What you should do:
Using the text on the number pattern 7, 14, 28, 56, answer these short questions.
(a) Which two numbers are given as the next ones in the pattern?
(b) What type of sequence does the explanation say this is?
(c) What do you divide one term by to find the common ratio?

Text shown:

....................

Question

What are the next two numbers in the pattern: 7, 14, 28, 56?

Answer 1

`112, 224`

Explanation:

This is a geometric sequence. Its exponential growth model is:

`y=7xx2^(x-1)`, where `x` is the number of the term in the sequence (1st, 17th, etc), plotted on the x-axis.

`y` is the number that occupies that term (The 1st term is 7, etc).
So lets plug in some values:

For the first term: `x = 1`
`y=7xx2^(x-1)`
`y=7xx2^(1-1)`

Because anything to the power of 0 is 1, this ends up being 7.

This equation works for any of the terms. Plug in 5 and 6 for the term numbers `(x)` and you get `112 and 224.`

If you prefer a simpler approach which is good for nice round numbers like these, just notice that it is doubling every time, starting with 7. Double a term and you get the next.

Here is how to find the model for a sequence like this:

Divide one term by the previous one to find the common ratio.

In this case, it's 2. `" "r = 14/7 =28/14 =2`

Assume the first term is where `x=1` unless told otherwise. If it isn't the first term, go backward dividing by the common ratio until you get to the first term/x=1. The first term here is 7.

Then plug it into the formula:
`y=7xx2^(x-1)`

....................

Records:

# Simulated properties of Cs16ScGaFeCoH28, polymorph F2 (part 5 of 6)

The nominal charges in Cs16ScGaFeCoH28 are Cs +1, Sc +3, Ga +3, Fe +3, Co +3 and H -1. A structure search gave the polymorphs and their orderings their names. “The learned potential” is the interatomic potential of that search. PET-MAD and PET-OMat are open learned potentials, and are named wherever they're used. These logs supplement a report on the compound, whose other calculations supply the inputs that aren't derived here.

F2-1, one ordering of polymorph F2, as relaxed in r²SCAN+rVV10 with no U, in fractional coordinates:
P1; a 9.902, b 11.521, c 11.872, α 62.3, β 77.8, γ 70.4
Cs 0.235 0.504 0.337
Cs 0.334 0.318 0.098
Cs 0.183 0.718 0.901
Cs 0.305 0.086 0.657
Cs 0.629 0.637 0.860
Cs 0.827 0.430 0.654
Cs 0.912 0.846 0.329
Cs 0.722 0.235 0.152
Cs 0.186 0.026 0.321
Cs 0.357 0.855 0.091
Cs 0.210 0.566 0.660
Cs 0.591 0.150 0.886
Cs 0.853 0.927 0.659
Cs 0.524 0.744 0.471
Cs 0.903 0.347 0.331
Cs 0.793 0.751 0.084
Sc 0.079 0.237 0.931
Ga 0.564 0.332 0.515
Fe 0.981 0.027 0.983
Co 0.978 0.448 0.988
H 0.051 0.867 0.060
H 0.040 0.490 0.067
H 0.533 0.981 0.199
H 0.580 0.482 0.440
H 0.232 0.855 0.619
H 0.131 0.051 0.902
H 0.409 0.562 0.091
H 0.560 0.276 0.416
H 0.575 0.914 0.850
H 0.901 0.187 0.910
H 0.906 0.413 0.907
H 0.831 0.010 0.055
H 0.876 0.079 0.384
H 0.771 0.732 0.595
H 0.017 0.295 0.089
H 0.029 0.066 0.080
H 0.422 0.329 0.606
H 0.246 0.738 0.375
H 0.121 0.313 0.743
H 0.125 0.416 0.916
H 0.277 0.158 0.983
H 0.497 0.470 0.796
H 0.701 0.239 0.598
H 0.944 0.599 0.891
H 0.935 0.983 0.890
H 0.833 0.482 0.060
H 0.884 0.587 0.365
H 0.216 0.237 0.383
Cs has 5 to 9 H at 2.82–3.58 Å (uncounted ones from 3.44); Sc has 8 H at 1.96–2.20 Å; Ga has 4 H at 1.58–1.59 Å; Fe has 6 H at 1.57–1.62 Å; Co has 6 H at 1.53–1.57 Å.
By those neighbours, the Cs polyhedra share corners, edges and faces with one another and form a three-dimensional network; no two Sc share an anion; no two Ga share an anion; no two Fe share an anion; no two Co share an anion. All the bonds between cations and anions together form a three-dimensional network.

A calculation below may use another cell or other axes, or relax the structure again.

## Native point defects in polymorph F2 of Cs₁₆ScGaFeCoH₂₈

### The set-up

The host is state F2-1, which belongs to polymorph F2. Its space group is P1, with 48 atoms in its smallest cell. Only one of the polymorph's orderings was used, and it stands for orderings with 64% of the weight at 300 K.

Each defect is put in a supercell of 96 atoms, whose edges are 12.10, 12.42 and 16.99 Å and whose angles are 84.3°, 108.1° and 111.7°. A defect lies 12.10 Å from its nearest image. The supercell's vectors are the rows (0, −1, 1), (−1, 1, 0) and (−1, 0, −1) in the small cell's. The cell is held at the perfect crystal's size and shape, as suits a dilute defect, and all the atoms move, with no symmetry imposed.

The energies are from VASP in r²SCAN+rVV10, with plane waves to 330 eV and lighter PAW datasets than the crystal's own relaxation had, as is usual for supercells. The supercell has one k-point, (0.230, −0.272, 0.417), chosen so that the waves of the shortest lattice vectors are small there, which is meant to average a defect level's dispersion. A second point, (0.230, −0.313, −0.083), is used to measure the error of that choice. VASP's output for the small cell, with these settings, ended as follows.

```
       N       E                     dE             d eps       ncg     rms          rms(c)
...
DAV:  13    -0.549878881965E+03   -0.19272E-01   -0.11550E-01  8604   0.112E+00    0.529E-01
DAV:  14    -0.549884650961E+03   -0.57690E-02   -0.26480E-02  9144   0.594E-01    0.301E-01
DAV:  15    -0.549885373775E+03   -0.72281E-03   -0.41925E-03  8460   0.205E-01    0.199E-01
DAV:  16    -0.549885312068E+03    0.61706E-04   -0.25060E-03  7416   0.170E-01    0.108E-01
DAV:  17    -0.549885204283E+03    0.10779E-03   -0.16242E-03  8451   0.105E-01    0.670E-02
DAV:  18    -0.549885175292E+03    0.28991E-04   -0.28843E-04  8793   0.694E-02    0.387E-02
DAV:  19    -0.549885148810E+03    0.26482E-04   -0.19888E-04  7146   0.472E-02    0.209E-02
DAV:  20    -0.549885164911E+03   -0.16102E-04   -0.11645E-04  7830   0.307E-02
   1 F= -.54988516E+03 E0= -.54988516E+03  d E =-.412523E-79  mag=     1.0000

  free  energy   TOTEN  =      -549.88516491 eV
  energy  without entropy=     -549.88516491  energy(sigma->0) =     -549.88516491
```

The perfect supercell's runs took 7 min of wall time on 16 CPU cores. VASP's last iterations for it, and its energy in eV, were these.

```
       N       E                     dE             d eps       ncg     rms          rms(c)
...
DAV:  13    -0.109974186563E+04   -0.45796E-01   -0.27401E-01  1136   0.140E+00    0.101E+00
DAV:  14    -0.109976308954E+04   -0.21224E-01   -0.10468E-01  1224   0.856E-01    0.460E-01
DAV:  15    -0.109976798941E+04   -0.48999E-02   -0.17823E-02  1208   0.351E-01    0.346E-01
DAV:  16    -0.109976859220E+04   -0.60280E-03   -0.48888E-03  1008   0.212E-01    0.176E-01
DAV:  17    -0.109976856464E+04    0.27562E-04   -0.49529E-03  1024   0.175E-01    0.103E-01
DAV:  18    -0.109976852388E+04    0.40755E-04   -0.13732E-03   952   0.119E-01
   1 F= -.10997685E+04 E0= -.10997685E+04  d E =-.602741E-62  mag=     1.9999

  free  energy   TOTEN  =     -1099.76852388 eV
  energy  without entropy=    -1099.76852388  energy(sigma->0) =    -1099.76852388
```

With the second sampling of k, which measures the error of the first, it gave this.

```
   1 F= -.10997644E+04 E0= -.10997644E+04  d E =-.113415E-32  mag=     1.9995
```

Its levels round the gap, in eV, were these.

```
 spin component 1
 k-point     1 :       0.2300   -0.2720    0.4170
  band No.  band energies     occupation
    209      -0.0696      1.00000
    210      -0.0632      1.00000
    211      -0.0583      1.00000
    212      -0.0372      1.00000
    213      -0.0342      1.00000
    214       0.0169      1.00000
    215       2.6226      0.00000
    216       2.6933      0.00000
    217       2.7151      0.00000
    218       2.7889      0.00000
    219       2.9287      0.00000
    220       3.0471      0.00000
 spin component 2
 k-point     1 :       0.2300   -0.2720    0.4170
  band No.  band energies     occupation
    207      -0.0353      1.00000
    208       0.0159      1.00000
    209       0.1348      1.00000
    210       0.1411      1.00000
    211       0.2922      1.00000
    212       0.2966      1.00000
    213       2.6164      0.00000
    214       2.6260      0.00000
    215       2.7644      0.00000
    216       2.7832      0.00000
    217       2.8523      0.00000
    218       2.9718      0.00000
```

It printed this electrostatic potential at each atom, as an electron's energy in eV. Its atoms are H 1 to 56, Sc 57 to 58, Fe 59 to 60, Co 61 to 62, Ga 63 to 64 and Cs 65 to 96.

....................

Answer section:
(a) 112 and 224
(b) A geometric sequence
(c) The previous term